In the latest salvo, a group of investors including Ron Burkle, Steve Bing and Brett Ratner have filed a $50 million fraud complaint against producer Arnon Milchan, saying the film flopped because Milchan failed to market it. The suit alleges that the financier turned the job of distributing the film over to his son, Yariv, who was not competent to handle it.

The investors also contend that Milchan was distracted by an Israeli investigation into allegations that he bribed Prime Minister Benjamin Netanyahu. (Milchan says the alleged bribes were just gifts.) In addition, the suit alleges that Milchan was completely absent during the film’s production and slept through the only screening he attended before its completion.

“Among other results of Milchan’s utter failures to keep his false promises concerning marketing, the Picture was so poorly and ineffectively marketed that it had a disastrous public ‘unaided awareness’ score of 1% at the time of its release,” the investors allege.

Milchan filed suit in December, accusing Beatty and the investors of reneging on an obligation to pay him back for the film’s distribution costs. In Milchan’s telling of events, the film was an obvious flop with test audiences, and yet Beatty and the other investors insisted on expanding its release. Milchan said he consented to increase the distribution budget, but that the investors had guaranteed that they would cover his losses, which they did not do.
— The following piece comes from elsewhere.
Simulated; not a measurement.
{"formula": "Ba2(NO3)(OH)3", "space_group": "P-62m", "property": "Raman spectrum", "method": {"name": "harmonic modes at Γ, from force constants, Born charges and Raman tensors by perturbation theory in r²SCAN, with Placzek's formula for a powder's areas at 532 nm and 300 K, off resonance", "program": "The DFT code, with our own scripts for the modes, their symmetries and their areas", "known_error": "In our tests on 40 insulators, half of 110 measured Raman lines were met within 1.4%, and nine in ten within 7%; the line of largest area was the one that is measured strongest in 8 of 10 crystals (whose spectra we took from memory), and no efficiency was set against a measured one."}, "notes": ["Strongest means of largest area. Widths aren't calculated, and a narrow line may stand taller.", "Only a few kinds of bond are examined in naming a mode's motion, so it may also stretch others.", "Polar modes are given at their transverse frequencies, with only the Raman area that is scattered within about 15 cm⁻¹ of those. Their longitudinal and oblique waves scatter at other frequencies, and are left out of the lines, the total and the shares.", "Stability away from Γ wasn't calculated.", "The remaining notes are on the crystal's structure and ground state.", "The gap in r²SCAN is typically 20 to 30% too narrow, by our tests."], "caution": "Some of these results are doubtful; see the notes after them.", "structure": {"cell": {"a": 6.94, "c": 3.809}, "sites": [["Ba", "2c", "1/3", "2/3", 0], ["N", "1a", 0, 0, 0], ["H", "3g", 0.3092, 0, 0.5], ["O", "3f", 0.8194, 0, 0], ["O", "3g", 0.4484, 0, 0.5]], "relaxed_in": "r²SCAN", "starting_structure": "a measured one from the Crystallography Open Database"}, "values": {"lines_allowed_by_symmetry": 14, "strongest_line_cm-1": 1086, "strongest_line_percent_of_area": 40, "strongest_line_efficiency_1e-9_per_cm_per_sr": 51, "total_efficiency_1e-9_per_cm_per_sr": 130, "lines": [{"frequency_cm-1": 25, "symmetry": "E″", "area_percent_of_strongest": null, "kinetic_energy_and_motion": "O 99%; turns NO₃ groups"}, {"frequency_cm-1": 105, "symmetry": "E′", "area_percent_of_strongest": "<1", "kinetic_energy_and_motion": "Ba 53%, O 37%"}, {"frequency_cm-1": 128, "symmetry": "E′", "area_percent_of_strongest": 6, "kinetic_energy_and_motion": "Ba 60%, O 31%"}, {"frequency_cm-1": 189, "symmetry": "A1′", "area_percent_of_strongest": "<1", "kinetic_energy_and_motion": "O 94%; shifts OH groups"}, {"frequency_cm-1": 212, "symmetry": "E″", "area_percent_of_strongest": "<1", "kinetic_energy_and_motion": "O 96%; shifts OH groups"}, {"frequency_cm-1": 219, "symmetry": "E′", "area_percent_of_strongest": 6, "kinetic_energy_and_motion": "O 88%; shifts OH groups"}, {"frequency_cm-1": 238, "symmetry": "E′", "area_percent_of_strongest": "<1", "kinetic_energy_and_motion": "O 87%; shifts OH groups"}, {"frequency_cm-1": 561, "symmetry": "E″", "area_percent_of_strongest": "<1", "kinetic_energy_and_motion": "H 96%; turns OH groups"}, {"frequency_cm-1": 599, "symmetry": "E′", "area_percent_of_strongest": 6, "kinetic_energy_and_motion": "H 95%; turns OH groups"}, {"frequency_cm-1": 727, "symmetry": "E′", "area_percent_of_strongest": 15, "kinetic_energy_and_motion": "O 93%; bends NO₃ groups"}, {"frequency_cm-1": 1086, "symmetry": "A1′", "area_percent_of_strongest": 100, "kinetic_energy_and_motion": "O 100%; stretches N–O symmetrically"}, {"frequency_cm-1": 1398, "symmetry": "E′", "area_percent_of_strongest": 15, "kinetic_energy_and_motion": "N 71%, O 29%; stretches N–O antisymmetrically"}, {"frequency_cm-1": 3772, "symmetry": "E′", "area_percent_of_strongest": 20, "kinetic_energy_and_motion": "H 94%; stretches O–H"}, {"frequency_cm-1": 3775, "symmetry": "A1′", "area_percent_of_strongest": 78, "kinetic_energy_and_motion": "H 94%; stretches O–H"}], "optical_modes_by_where_symmetry_allows_them": {"Raman": "3A1′ + 3E″", "infrared": "4A2″", "Raman and infrared": "8E′", "neither Raman nor infrared": "A1″ + 3A2′"}, "mean_electronic_permittivity": 2.75}, "ground_state": {"method": "r²SCAN", "program": "dft", "energy_above_hull_meV_per_atom": 0, "magnetic_order": "none"}, "notes_on_the_results": {"notes": ["Its lines under 50 cm⁻¹ aren't counted among the strongest, in the shares or in the efficiencies. They lie close to the laser's own line, and their areas go nearly as the inverse square of an unsure frequency. As calculated, and in percent of the strongest line above 50 cm⁻¹, the area is 4294 at 25 cm⁻¹.", "The line at 3775 cm⁻¹ is 78% as strong as the strongest, so the calculation's error could make them change places.", "In the vibration at 1086 cm⁻¹, with the largest move of an atom taken as 0.1 Å, the first-order changes of length include +0.10 Å for N–O (1.25 Å long) and −0.07 to 0.00 Å for Ba–O (2.79 to 2.99 Å long, and changing most at 2.99).", "For the three strongest lines above 50 cm⁻¹, the sites with at least 15% of the kinetic energy are: O1 (100%) in the A1′ line at 1086 cm⁻¹; H (94%) in the A1′ line at 3775 cm⁻¹; H (94%) in the E′ line at 3772 cm⁻¹. An element's sites are numbered in the structure's order."]}, "run_times": {"this_property": ["r²SCAN DFPT Γ-point phonons, permittivity and Born charges with their ground state (12 atoms, 96 k-points, further k-points of its own for the field's response): 19 s on 16 vCPUs (AMD EPYC).", "r²SCAN DFPT Raman tensors and χ⁽²⁾ with their ground state (12 atoms, 36 k-points, 54-point k-mesh for the density and further k-points of its own for the field's response): 29 s on 16 vCPUs (Intel Xeon).", "Together these used 13 vCPU-minutes."]}}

But the investors argue that the film received favorable reviews, even attaching some reviews to the cross-complaint with the compliments underlined. They argue that the true failure was in the marketing, accusing Milchan of diverting his attention and resources to other films in which he had a greater investment. The investors blame Milchan for failing to put out ads and posters quoting the positive reviews or to do anything to promote the film overseas.
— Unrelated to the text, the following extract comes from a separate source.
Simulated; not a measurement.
{"formula": "NaTlCa2I6", "space_group": "R3", "property": "orbital make-up of the electronic states", "method": {"name": "r²SCAN+rVV10, with Löwdin's projections of the states", "program": "our DFT code", "known_error": "In our tests on 61 crystals, our DFT code and VASP agreed within 0.05 eV on a centre and 1 point on a share nine times in ten, but another choice of orbitals often changes a share by 10 to 60% of itself, and typically moves a centre by 0.1 eV, or by 0.3 for an early metal's d and 0.7 for a metal's p."}, "notes": ["Our DFT code projects the states on free atoms' orbitals, made orthogonal by Löwdin's method, and our own script averages over energy, so counts and shares are approximate.", "A shell's centre is the mean energy of the middle 80% of its filled states, over all its element's atoms, and its marks are the means around their 10% and 90% points. Its count includes its share of the bonds, so a formally empty shell has one too.", "Energies are from the valence-band top, and states are counted down to −17 eV. A shell may have gaps between its marks, so its centre is a mean and needn't be a level. Weight in a distant band can pull a mark far out, and the centre too.", "The shares of the highest filled and the lowest empty state are means over any states that are degenerate with them. Those within 0.3 eV can differ, since a flatter band nearby can outweigh that state.", "The rest of the states lies in shells that aren't named, such as most elements' outer s, or in no orbital, as between the atoms. Most metals' empty p shells aren't projected on, so their neighbours' counts and shares take in part of that weight.", "The empty d shell of Ca is projected on for the shares, and not for the counts.", "The d shell of Ca is wide enough to take in part of the neighbours' states, so its weight in the filled states can be too high.", "These states are calculated without spin–orbit coupling, which would split I 5p and Tl 6p.", "The remaining notes are on the crystal's structure and ground state.", "Without spin–orbit coupling, the gap in r²SCAN+rVV10 of a halide of Tl or Pb is typically about 10% too narrow.", "With spin–orbit coupling a gap in r²SCAN+rVV10 is usually too narrow, so it needn't be nearer the real one than the gap without."], "values": {"filled_shells": {"Tl 6s": {"electrons_per_atom": 2.0, "centre_eV": -3.73, "lower_mark_eV": -4.6, "upper_mark_eV": -0.1}, "Tl 6p": {"electrons_per_atom": 1.0, "centre_eV": null, "lower_mark_eV": null, "upper_mark_eV": -1.0}, "I 5p": {"electrons_per_atom": 5.6, "centre_eV": -1.48, "lower_mark_eV": -2.6, "upper_mark_eV": -0.6}}, "shares_within_0.3_eV_of_the_valence_band_top_percent": {"I 5p": 77, "Tl 6s": 19, "Ca 3d": 3, "the rest": 1}, "shares_within_0.3_eV_of_the_conduction_band_bottom_percent": {"Tl 6p": 45, "Ca 3d": 34, "I 5p": 6, "the rest": 15}, "shares_of_the_highest_filled_state_percent": {"I 5p": 81, "Tl 6s": 16, "Ca 3d": 2, "the rest": 1}, "shares_of_the_lowest_empty_state_percent": {"Tl 6p": 57, "Ca 3d": 17, "I 5p": 6, "the rest": 20}}, "structure": {"cell": {"a": 8.117, "c": 21.391}, "sites": [["Na", "3a", 0, 0, 0], ["Tl", "3a", 0, 0, 0.4896], ["Ca", "3a", 0, 0, 0.1941], ["Ca", "3a", 0, 0, 0.6881], ["I", "9b", 0.0266, 0.3394, 0.2703], ["I", "9b", 0.0631, 0.7191, 0.7683]], "relaxed_in": "r²SCAN+rVV10", "starting_structure": "a calculated one from the Alexandria database"}, "ground_state": {"method": "r²SCAN+rVV10", "program": "our DFT code", "energy_above_hull_meV_per_atom": 46, "magnetic_order": "none"}, "notes_on_the_results": {"notes": ["Part of Tl 6p lies far down, among the s bands, which pull its lower mark down to −11.6 eV, and can pull its centre too, which comes out at −3.33 eV, so neither is given as a value."]}, "run_times": {"this_property": ["Our DFT code, r²SCAN+rVV10 single point with density of states, 2 runs (10 atoms, 4×4×4 k-mesh, 9×9×9 k-mesh for the density of states): 55 to 88 s each on 16 vCPUs (Intel Xeon).", "Of these, the runs added for the analysis of the shells (methods run: r²SCAN+rVV10) used 15 vCPU-minutes.", "Of these, the runs added for the analysis of the band edges (methods run: r²SCAN+rVV10) used 23 vCPU-minutes.", "A calculation may also rest on runs that weren't added for it."]}}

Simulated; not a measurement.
{"formula": "Pd8Ge2S", "space_group": "C2/m", "property": "relaxed structure and formation energy", "method": {"name": "r²SCAN", "program": "dft", "known_error": "On alloys and other crystals with few anions or none in our tests, it missed measured formation enthalpies by 0.05 eV per atom and volumes by 1.5% on average. Its competing phases and elements may have used any of our builds. Put on one zero, their energies agreed within 0.13 meV per atom in nine of ten, but about one magnetic run in fifty ended in another state."}, "notes": ["A learned potential took the relaxation's first steps, and DFT finished it. No distortion of lower symmetry was looked for, except any that an order of spins or orbitals brings, so the crystal may be unstable against one.", "The hull is built from a list of measured and predicted phases of these elements, in the same method. Most of those were relaxed by a learned potential and then loosely by DFT, which in a few left the potential's cell as it was.", "In our tests the cohesive energies of 22 transition metals missed by 0.4 eV per atom on average, and a compound carries its elements' errors in proportion.", "The states at the Fermi level are averaged over about 0.1 eV.", "A label such as Pd1 counts that element's sites, in the structure's order.", "Our list of phases has no other structure of this formula, so none was compared."], "values": {"formation_energy_eV_per_atom": -0.364, "energy_above_hull_meV_per_atom": 47, "cohesive_energy_eV_per_atom": 4.32, "band_gap_eV": 0.0, "states_at_fermi_level_per_eV_per_atom": 0.35, "unenhanced_sommerfeld_coefficient_mJ_per_K2_per_mol_of_atoms": 0.82, "density_g_per_cm3": 10.33, "volume_Å3_per_atom": 15.03, "magnetic_order": "none", "dimensions_of_bonding": 3, "is_polar": false, "nearest_neighbours_Å": {"Pd–Ge": 2.4, "Pd–S": 2.46}, "neighbours": {"Pd1": "1 S at 2.46 Å, 2 Ge at 2.63 Å and 7 Pd at 2.75 to 3.02 Å", "Pd2": "1 S at 2.49 Å, 3 Ge (1 at 2.51 and 2 at 2.61 Å) and 6 Pd at 2.78 to 2.85 Å", "Pd3": "3 Ge (1 at 2.40 and 2 at 2.67 Å) and 8 Pd at 2.78 to 3.01 Å", "Pd4": "1 Ge at 2.43 Å, 2 S at 2.52 Å and 6 Pd at 2.75 to 3.05 Å", "Ge": "9 Pd at 2.40 to 2.67 Å", "S": "8 Pd (2 at 2.46, 2 at 2.49 and 4 at 2.52 Å) [SPd₈ cube]"}, "shortest_distances_of_other_pairs_Å": {"Ge–Ge": 4.0}, "lowest_mixture_of_other_formulas": [{"formula": "Pd3Ge", "space_group": "Pnma", "share_of_atoms": 0.727, "formation_energy_eV_per_atom": -0.439, "structure_is_by_analogy": true}, {"formula": "Pd16S7", "space_group": "I-43m", "share_of_atoms": 0.232, "formation_energy_eV_per_atom": -0.315, "structure_is_from": "the Materials Project"}, {"formula": "PdS", "space_group": "P4_2/m", "share_of_atoms": 0.04, "formation_energy_eV_per_atom": -0.467, "structure_is_from": "the Materials Project"}], "energy_above_that_mixture_meV_per_atom": 47}, "structure": {"cell": {"a": 14.748, "b": 4.12, "c": 5.733, "beta": 108.31}, "sites": [["Pd", "4i", 0.0924, 0, 0.4392], ["Pd", "4i", 0.1634, 0, 0.9623], ["Pd", "4i", 0.2942, 0, 0.6939], ["Pd", "4i", 0.4724, 0, 0.2205], ["Ge", "4i", 0.3202, 0, 0.3013], ["S", "2a", 0, 0, 0]], "relaxed_in": "r²SCAN", "before_relaxation": {"source": "a calculated one from the Alexandria database", "space_group": "C2/m", "cell": {"a": 14.892, "b": 4.177, "c": 5.724, "beta": 107.97}, "sites": [["Pd", "4i", 0.0931, 0, 0.4368], ["Pd", "4i", 0.1613, 0, 0.9627], ["Pd", "4i", 0.2937, 0, 0.6954], ["Pd", "4i", 0.4733, 0, 0.221], ["Ge", "4i", 0.3196, 0, 0.2981], ["S", "2a", 0, 0, 0]]}}, "notes_on_the_results": {"notes": ["The formation energy is relative to fcc Pd (ferromagnetic in r²SCAN, unlike the real metal; the moments lower that metal by about 10 meV per Pd atom), diamond Ge and orthorhombic S₈.", "No lower state came from starting with parallel spins."]}, "run_times": {"relaxation_and_ground_state": ["The learned potential PET-MAD, first guess at the structure, which DFT may not use (11 atoms): 12 s on 4 vCPUs (AMD EPYC).", "r²SCAN single point, 2 runs (11 atoms): 13 s (200 k-points, light settings) and 22 s (72 k-points, spin-polarised) on 4 vCPUs (Intel Xeon).", "r²SCAN single point, 3 runs (11 atoms): from 8 s (200 k-points, spin-polarised, light settings) to 13 s (576 k-points) on 16 vCPUs (Intel Xeon), summing to 31 s.", "r²SCAN relaxation (11 atoms, 243 k-points, 7 steps): 20 s on 16 vCPUs (Intel Xeon).", "r²SCAN single point with band energies (11 atoms, 315 k-points, bands at 372 k-points): 19 s on 16 vCPUs (Intel Xeon).", "Together these used 22 vCPU-minutes."]}}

They also allege that Milchan failed to stay in touch with Beatty during the production. Beatty once came to the studio to try to meet with Yariv Milchan regarding the distribution plan, but was told that he wasn’t there. According to the investors, Yariv Milchan was in fact at the studio, but had lied at his father’s instruction.

“Milchan also concealed from cross-complainants that his personal dependencies and disabilities, his need to sell his company and to raise a vast and critical loan, and his direct involvement in an Israeli bribery case, would, in any event, prevent or severely hamper his playing any active role in producing and supervising the making, marketing or distribution of the Picture,” the suit states.

The investors contend that Milchan’s failure to do his job voids the guarantees for the repayment of distribution costs.

“Rules Don’t Apply” grossed $3.9 million on a $31.1 million production budget, and cost $23.2 million to distribute. Milchan claims he is owed $19 million.